[Task directions]: Look through the listing and report every line that has "force" in it.

[Task material]:
Within MEAM (force field), MnFe2Co (Cmmm) (under biaxial strain of +3% in the (100) plane) is found to have a volume per atom of 11.9 Å3/atom.
Within DFT-PBEsol, h-tungsten(VI) oxide (P6/mmm) is found to have a volume per atom of 15.1 Å3/atom. Experiment gives it a volume of 14.99 Å³/atom (diffraction).
Within DFT-r2SCAN, TaCo6Ge6 (P6/mmm) is found to have a volume per atom of 12.7 Å3/atom.
Within PET-MAD-S 1.6 (machine-learned potential), In7P4As3 (Cm) is found to have a volume per atom of 26.8 Å3/atom.
AgCu3In2 (Amm2) (under biaxial strain of +1.2% in the (001) plane) was studied in MACE-MPA-0 (machine-learned potential), where its volume per atom equals 16.6 Å3/atom.
Within CHGNet 0.3.0 (machine-learned potential), TiNb3O8 (Immm) (under biaxial strain of -3% in the (001) plane) is found to have a volume per atom of 11.4 Å3/atom.
CaOsO2Se (P4/mmm) (3 GPa) was studied in DFT-PBE, where its volume per atom equals 16.4 Å3/atom.
NaSr2O6Br (Fm-3m) was studied in DFT-PBEsol, where its volume per atom equals 12.4 Å3/atom.
Within PW91, Li2NiZrO4 (C2/m) (uniaxial [010] strain of -2.4%) is found to have a volume per atom of 9.9 Å3/atom.
Within DFT-PBE, PtCuSn2 (P-3m1) is found to have a volume per atom of 20.2 Å3/atom.
ZrWO5 (I4mm) was studied in PET-OMAD-S (machine-learned potential), where its volume per atom equals 19.5 Å3/atom.
Within PET-OMAD-S+D3(BJ) (machine-learned potential), In2AlAsSb2 (Imm2) (+1.2% biaxial strain in the (100) plane) is found to have a volume per atom of 29.7 Å3/atom.
Within DFT-r2SCAN, TaWMo2As4 (Pmm2) is found to have a volume per atom of 16.5 Å3/atom.
HfGeTi2O8 (P2) was studied in DFT-PBE, where its volume per atom equals 12.2 Å3/atom.
beta-manganese pyrovanadate (uniaxial [010] strain of +1.2%) was studied in vdW-DF, where its volume per atom equals 13.2 Å3/atom. In experiments on unstrained Mn2V2O7 (C2/m), the volume is 12.85 Å³/atom (diffraction).
SrAl2ZrO6 (P-3m1) was studied in DFT-PBE, where its volume per atom equals 12.4 Å3/atom.
Al2BN3 (P63mc) was studied in DFT-r2SCAN, where its volume per atom equals 9.0 Å3/atom.
Within DFT-PBEsol, ordered Ge0.5Si2.5N4 (R-3m) (under biaxial strain of +0.75% in the (0001) plane) is found to have a volume per atom of 8.7 Å3/atom.
ZrTi3Si2Ge2 (Pm) (under biaxial strain of -1% in the (001) plane) was studied in PET-OMat-S (machine-learned potential), where its volume per atom equals 16.2 Å3/atom.
Within vdW-DF-cx, MgGeN2 (magnesium germanium nitride) (R3m) is found to have a volume per atom of 12.4 Å3/atom.
C14 HfAl2 (P63/mmc) (under biaxial strain of +3% in the (0001) plane) was studied in DFT-PBEsol, where its volume per atom equals 17.7 Å3/atom.
Within LAK, ordered ZnS0.5Se0.5 (P-4m2) is found to have a volume per atom of 22.0 Å3/atom.
HfNbN2 (Cm) was studied in PET-OMAD-S (machine-learned potential), where its volume per atom equals 11.0 Å3/atom.
Ga3PAs2 (P3m1) (4 GPa) was studied in GFN1-xTB (tight binding), where its volume per atom equals 22.1 Å3/atom.
Within DFT (LDA), NiAuSn8 (C222) (under biaxial strain of -1% in the (001) plane) is found to have a volume per atom of 22.5 Å3/atom.
Within DFT-PBEsol, LaB6 (lanthanum hexaboride) (Pm-3m) is found to have a volume per atom of 10.1 Å3/atom. Experimentally, it has a volume of 10.26 Å³/atom (diffraction).
K2PtC2 (P-3m1) was studied in PET-MAD-S 1.6 (machine-learned potential), where its volume per atom equals 23.5 Å3/atom.
CoNi2Si6 (I4/mmm) was studied in PET-OMat-S (machine-learned potential), where its volume per atom equals 13.0 Å3/atom.
Within CHGNet 0.3.0 (machine-learned potential), orthorhombic MnCoSi is found to have a volume per atom of 11.9 Å3/atom. Experiment gives it a volume of 12.34 Å³/atom (diffraction).
Within MACE-MPA-0 (machine-learned potential), ScInGa2O6 (R3) is found to have a volume per atom of 11.3 Å3/atom.
ordered Ge0.5Si0.5O2 (C2221) was studied in rigid-ion Morse (force field), where its volume per atom equals 18.5 Å3/atom.
Within DFT-PBEsol, NbW (R-3m) is found to have a volume per atom of 16.9 Å3/atom.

[Task answer]:
Within MEAM (force field), MnFe2Co (Cmmm) (under biaxial strain of +3% in the (100) plane) is found to have a volume per atom of 11.9 Å3/atom.
ordered Ge0.5Si0.5O2 (C2221) was studied in rigid-ion Morse (force field), where its volume per atom equals 18.5 Å3/atom.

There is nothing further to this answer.